Extract:
Opportunity and the hierarchy of grief

If Rescue Me doesn’t win an Emmy for its writing in this episode there is no justice in the world.

Last night Athenae’s Obsession with Denis Leary’s Creation hit on something I think is worthy of discussion going into the Grave Dancer’s Union this week in New York. Especially since Miserable Failure plans to watch the convention from a firehouse.

Poet Charlotte Mayerson wrote, after losing a son to AIDS, “That I don’t own his death/Is a required course/His friends teach.” Rescue Me last night dealt with a firefighter who sat in a room full of people who said they were traumatized by Sept. 11, 2001, though they were miles away, and he told them what trauma really meant: He was there, he lost friends and family. You weren’t, and didn’t. So you don’t get to have the feelings you claim to have. You don’t get to talk out loud about this stuff and get the sympathy you want. You don’t own that day. And it wasn’t an admirable sentiment, it wasn’t perfectly cathartic and relatable. But it was real.

There is a vicious relativity to grief, an innate selfishness that says, I am the one who loves the most, therefore I am the only one who feels the pain this way. Whoever first said that misery loves company never understood the warmth one feels in wrapping that privileged status around oneself and standing as the special one, the one who has the most right to feel something, to feel deepest. At my grandfather’s funeral, someone came up to me and said, “You know you have to take care of your mother. She’s the one who will take this the hardest.” My mother, in turn, was told by someone else to take care of her mom. There was a terrible hierarchy of who, based on relationships to the dead, was allowed to feel to what degree. And it wasn’t entirely wrong.

Problem description:
According to the post on grief and Rescue Me, from what kind of building does Miserable Failure plan to watch the convention?

Dataset records:

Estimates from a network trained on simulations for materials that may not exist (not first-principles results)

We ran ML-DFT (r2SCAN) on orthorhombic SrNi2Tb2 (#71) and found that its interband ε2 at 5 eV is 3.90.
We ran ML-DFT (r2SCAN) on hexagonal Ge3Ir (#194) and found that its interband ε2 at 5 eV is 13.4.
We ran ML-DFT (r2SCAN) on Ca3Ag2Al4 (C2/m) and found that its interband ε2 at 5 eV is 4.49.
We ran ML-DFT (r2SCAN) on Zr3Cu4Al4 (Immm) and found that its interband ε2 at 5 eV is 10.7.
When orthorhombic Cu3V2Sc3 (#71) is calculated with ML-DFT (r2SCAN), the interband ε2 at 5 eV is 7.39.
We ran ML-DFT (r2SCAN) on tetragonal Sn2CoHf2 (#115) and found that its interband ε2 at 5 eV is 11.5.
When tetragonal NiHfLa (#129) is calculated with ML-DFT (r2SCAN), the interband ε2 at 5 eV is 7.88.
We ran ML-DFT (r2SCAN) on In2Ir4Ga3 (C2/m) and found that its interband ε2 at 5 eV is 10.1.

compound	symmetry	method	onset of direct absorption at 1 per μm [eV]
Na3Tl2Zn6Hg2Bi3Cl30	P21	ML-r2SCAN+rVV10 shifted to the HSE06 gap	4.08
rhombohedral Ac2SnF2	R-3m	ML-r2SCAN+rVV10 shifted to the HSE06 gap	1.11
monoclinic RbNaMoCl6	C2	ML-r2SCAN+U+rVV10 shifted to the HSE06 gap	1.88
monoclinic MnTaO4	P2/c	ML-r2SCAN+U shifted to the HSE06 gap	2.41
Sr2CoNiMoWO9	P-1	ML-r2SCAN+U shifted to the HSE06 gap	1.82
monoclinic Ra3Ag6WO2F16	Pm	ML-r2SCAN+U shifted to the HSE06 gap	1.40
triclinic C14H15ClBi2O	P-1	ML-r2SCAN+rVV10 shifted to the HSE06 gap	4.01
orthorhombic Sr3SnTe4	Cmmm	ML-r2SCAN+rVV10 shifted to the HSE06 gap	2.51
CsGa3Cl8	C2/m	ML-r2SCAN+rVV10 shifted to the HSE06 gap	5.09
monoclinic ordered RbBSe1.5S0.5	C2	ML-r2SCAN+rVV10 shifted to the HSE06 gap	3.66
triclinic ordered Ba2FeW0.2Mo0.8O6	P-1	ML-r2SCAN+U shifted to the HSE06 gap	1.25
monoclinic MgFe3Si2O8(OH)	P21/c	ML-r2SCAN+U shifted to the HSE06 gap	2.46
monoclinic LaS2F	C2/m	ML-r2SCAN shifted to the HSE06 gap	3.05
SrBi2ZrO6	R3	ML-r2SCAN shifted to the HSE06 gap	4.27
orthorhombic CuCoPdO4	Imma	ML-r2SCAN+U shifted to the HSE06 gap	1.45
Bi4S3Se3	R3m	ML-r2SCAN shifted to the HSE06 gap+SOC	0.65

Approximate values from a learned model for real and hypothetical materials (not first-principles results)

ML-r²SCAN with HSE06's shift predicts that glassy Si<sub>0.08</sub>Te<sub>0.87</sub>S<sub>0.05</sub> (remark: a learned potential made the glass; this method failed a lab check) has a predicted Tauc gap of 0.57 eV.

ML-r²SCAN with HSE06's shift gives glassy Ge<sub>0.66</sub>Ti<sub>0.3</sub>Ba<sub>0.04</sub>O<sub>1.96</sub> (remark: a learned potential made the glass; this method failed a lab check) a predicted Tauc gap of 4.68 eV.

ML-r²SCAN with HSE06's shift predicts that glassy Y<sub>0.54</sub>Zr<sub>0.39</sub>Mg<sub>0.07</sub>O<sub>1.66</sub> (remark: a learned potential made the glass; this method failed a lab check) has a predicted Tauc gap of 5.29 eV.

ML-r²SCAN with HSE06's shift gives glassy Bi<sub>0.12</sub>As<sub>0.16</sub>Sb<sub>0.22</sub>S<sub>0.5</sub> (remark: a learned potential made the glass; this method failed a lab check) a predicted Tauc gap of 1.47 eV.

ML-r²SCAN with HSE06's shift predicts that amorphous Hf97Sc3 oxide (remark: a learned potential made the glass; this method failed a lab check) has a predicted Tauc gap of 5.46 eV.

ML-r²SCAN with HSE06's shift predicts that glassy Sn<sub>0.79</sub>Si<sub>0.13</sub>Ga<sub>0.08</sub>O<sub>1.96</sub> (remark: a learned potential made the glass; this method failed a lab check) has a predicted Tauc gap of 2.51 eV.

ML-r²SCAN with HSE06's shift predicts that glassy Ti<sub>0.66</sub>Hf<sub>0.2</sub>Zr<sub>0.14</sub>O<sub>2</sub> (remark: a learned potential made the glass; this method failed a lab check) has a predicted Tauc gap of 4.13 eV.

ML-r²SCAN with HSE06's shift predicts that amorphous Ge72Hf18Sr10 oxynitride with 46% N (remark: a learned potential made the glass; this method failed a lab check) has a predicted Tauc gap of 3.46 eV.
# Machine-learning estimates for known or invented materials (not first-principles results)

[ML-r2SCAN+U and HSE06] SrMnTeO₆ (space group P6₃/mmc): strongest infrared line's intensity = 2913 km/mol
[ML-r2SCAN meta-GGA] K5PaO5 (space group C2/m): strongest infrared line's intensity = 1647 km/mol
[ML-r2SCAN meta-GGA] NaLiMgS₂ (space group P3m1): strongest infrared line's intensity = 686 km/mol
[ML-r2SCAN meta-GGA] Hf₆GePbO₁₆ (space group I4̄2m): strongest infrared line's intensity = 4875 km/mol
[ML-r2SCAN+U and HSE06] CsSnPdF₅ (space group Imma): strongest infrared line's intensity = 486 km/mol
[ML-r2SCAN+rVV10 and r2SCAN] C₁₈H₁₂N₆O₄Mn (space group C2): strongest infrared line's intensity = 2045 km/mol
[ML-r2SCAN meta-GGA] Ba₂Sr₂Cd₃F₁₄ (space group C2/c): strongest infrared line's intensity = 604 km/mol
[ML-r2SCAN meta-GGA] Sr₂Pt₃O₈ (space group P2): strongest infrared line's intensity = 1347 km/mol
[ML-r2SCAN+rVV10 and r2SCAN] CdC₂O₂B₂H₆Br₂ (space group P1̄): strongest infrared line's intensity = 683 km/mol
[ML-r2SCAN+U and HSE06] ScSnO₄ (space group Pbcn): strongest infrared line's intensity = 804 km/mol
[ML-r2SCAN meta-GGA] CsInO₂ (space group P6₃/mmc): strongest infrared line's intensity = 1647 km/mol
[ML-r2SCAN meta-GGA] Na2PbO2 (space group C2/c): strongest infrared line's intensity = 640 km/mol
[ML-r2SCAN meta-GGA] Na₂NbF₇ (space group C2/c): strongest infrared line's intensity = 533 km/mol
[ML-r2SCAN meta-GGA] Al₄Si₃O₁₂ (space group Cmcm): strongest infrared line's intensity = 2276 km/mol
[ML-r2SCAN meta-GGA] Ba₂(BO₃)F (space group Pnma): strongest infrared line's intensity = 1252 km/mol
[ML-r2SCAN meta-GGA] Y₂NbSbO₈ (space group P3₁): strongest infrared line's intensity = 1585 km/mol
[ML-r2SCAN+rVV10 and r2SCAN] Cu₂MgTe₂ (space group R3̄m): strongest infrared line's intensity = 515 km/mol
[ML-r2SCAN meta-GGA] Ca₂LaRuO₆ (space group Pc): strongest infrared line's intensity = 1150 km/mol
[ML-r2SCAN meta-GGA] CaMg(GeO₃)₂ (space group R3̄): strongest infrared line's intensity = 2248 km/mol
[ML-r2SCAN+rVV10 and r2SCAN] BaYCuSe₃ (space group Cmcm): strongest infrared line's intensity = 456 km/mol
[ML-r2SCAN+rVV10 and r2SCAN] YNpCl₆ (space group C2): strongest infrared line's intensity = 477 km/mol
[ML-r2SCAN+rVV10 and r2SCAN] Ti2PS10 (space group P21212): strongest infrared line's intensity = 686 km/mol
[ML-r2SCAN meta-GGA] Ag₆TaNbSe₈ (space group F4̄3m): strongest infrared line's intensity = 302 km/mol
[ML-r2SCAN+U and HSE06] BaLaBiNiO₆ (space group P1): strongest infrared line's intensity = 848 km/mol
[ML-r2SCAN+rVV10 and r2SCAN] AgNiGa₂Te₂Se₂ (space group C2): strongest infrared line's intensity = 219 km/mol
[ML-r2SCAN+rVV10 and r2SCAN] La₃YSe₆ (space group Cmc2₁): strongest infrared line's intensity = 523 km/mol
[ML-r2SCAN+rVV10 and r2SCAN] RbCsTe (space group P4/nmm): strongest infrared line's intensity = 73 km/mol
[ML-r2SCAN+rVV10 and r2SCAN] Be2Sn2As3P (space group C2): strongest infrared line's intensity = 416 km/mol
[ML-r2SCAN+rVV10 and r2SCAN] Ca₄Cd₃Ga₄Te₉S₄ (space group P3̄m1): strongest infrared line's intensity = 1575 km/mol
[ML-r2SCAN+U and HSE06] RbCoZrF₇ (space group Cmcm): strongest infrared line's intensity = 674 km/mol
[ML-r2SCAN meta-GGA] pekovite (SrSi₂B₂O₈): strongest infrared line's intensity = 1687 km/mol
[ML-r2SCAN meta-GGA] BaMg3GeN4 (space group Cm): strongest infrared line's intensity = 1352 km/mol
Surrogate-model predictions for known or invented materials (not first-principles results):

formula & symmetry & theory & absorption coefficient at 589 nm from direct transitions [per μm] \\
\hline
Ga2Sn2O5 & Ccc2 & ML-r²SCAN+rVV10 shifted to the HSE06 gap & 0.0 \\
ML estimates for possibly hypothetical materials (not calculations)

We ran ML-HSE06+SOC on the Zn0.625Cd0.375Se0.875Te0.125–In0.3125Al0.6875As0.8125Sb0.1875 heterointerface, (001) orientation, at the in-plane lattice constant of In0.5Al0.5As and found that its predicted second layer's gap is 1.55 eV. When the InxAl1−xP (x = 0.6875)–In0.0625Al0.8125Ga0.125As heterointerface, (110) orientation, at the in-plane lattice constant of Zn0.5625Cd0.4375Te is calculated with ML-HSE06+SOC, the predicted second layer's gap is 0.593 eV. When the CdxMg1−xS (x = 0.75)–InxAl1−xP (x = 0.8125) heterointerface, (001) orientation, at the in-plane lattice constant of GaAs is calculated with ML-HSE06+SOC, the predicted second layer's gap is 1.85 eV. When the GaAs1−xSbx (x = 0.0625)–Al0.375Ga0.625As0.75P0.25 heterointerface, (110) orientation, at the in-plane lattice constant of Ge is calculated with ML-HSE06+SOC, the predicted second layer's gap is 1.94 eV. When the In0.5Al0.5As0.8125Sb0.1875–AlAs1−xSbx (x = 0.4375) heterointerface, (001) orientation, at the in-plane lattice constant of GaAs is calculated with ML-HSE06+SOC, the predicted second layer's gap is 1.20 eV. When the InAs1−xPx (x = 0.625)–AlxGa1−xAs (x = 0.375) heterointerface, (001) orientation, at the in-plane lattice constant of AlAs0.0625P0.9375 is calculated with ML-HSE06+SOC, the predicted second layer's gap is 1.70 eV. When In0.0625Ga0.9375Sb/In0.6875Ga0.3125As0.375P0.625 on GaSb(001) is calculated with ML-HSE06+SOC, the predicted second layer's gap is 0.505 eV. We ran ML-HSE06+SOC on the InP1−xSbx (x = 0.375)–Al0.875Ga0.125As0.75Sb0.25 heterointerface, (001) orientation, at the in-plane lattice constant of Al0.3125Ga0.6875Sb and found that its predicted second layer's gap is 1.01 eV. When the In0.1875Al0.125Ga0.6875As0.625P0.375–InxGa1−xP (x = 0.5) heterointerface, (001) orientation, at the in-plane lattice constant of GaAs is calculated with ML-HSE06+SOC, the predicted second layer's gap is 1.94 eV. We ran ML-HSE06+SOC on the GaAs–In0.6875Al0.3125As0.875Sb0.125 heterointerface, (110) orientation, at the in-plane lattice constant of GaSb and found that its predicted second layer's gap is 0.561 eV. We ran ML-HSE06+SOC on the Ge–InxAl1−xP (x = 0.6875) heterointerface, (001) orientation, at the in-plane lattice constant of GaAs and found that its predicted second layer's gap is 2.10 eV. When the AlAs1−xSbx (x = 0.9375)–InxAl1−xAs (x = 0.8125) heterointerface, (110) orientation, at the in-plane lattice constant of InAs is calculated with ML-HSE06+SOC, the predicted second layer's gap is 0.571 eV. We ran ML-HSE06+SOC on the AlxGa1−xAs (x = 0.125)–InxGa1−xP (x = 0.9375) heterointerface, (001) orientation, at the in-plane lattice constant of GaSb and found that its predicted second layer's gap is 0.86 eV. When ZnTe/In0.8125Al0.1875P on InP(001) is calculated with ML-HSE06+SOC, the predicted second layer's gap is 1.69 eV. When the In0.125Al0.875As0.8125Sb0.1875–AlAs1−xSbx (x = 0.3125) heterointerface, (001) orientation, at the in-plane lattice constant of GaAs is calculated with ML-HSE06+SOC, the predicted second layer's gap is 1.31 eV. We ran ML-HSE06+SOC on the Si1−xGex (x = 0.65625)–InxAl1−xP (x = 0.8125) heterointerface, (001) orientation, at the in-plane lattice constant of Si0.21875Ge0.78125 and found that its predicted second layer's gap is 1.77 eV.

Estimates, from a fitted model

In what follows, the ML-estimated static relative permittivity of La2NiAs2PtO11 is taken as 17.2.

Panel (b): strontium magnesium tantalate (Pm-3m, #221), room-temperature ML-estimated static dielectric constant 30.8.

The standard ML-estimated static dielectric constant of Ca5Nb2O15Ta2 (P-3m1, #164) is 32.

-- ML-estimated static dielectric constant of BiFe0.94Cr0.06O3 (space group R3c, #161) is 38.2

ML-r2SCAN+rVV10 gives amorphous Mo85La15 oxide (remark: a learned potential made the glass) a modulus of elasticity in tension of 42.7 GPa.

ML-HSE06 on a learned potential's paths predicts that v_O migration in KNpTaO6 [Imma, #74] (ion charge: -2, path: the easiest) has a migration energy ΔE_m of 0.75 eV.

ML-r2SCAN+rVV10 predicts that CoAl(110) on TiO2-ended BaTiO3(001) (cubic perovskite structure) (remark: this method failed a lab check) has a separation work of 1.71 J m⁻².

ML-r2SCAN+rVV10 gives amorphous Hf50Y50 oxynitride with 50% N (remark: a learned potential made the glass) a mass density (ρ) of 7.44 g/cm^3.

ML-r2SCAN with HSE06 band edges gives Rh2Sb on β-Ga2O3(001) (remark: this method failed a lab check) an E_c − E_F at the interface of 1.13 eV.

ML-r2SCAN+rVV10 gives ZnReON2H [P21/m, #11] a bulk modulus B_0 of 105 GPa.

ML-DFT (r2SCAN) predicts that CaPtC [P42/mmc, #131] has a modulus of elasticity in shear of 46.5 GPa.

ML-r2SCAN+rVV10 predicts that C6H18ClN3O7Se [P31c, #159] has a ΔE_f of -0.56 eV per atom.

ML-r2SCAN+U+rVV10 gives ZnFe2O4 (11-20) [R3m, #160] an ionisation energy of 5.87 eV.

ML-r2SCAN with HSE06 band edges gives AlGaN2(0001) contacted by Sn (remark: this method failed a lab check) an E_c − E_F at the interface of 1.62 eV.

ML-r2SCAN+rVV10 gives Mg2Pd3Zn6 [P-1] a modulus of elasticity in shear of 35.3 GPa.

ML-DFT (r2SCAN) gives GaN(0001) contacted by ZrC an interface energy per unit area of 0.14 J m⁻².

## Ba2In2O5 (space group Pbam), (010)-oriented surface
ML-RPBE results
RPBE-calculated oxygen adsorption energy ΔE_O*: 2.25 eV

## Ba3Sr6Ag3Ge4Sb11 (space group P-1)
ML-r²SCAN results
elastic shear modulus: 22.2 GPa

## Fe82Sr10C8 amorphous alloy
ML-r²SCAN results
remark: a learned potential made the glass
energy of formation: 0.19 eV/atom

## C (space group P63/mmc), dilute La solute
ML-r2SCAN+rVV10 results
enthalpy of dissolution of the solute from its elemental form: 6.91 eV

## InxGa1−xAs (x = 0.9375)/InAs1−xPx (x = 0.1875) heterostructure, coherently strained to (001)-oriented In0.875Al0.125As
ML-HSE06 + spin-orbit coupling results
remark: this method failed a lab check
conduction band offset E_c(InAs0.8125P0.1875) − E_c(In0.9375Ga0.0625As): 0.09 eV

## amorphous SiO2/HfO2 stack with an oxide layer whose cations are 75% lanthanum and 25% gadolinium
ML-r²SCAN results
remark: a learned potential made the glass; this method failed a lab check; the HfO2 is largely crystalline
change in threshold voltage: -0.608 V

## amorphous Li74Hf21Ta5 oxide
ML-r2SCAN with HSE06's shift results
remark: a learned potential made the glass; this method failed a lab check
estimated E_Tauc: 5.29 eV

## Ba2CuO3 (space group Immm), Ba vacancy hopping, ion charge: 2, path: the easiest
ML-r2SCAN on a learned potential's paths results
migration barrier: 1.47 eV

Exercise output:
A firehouse.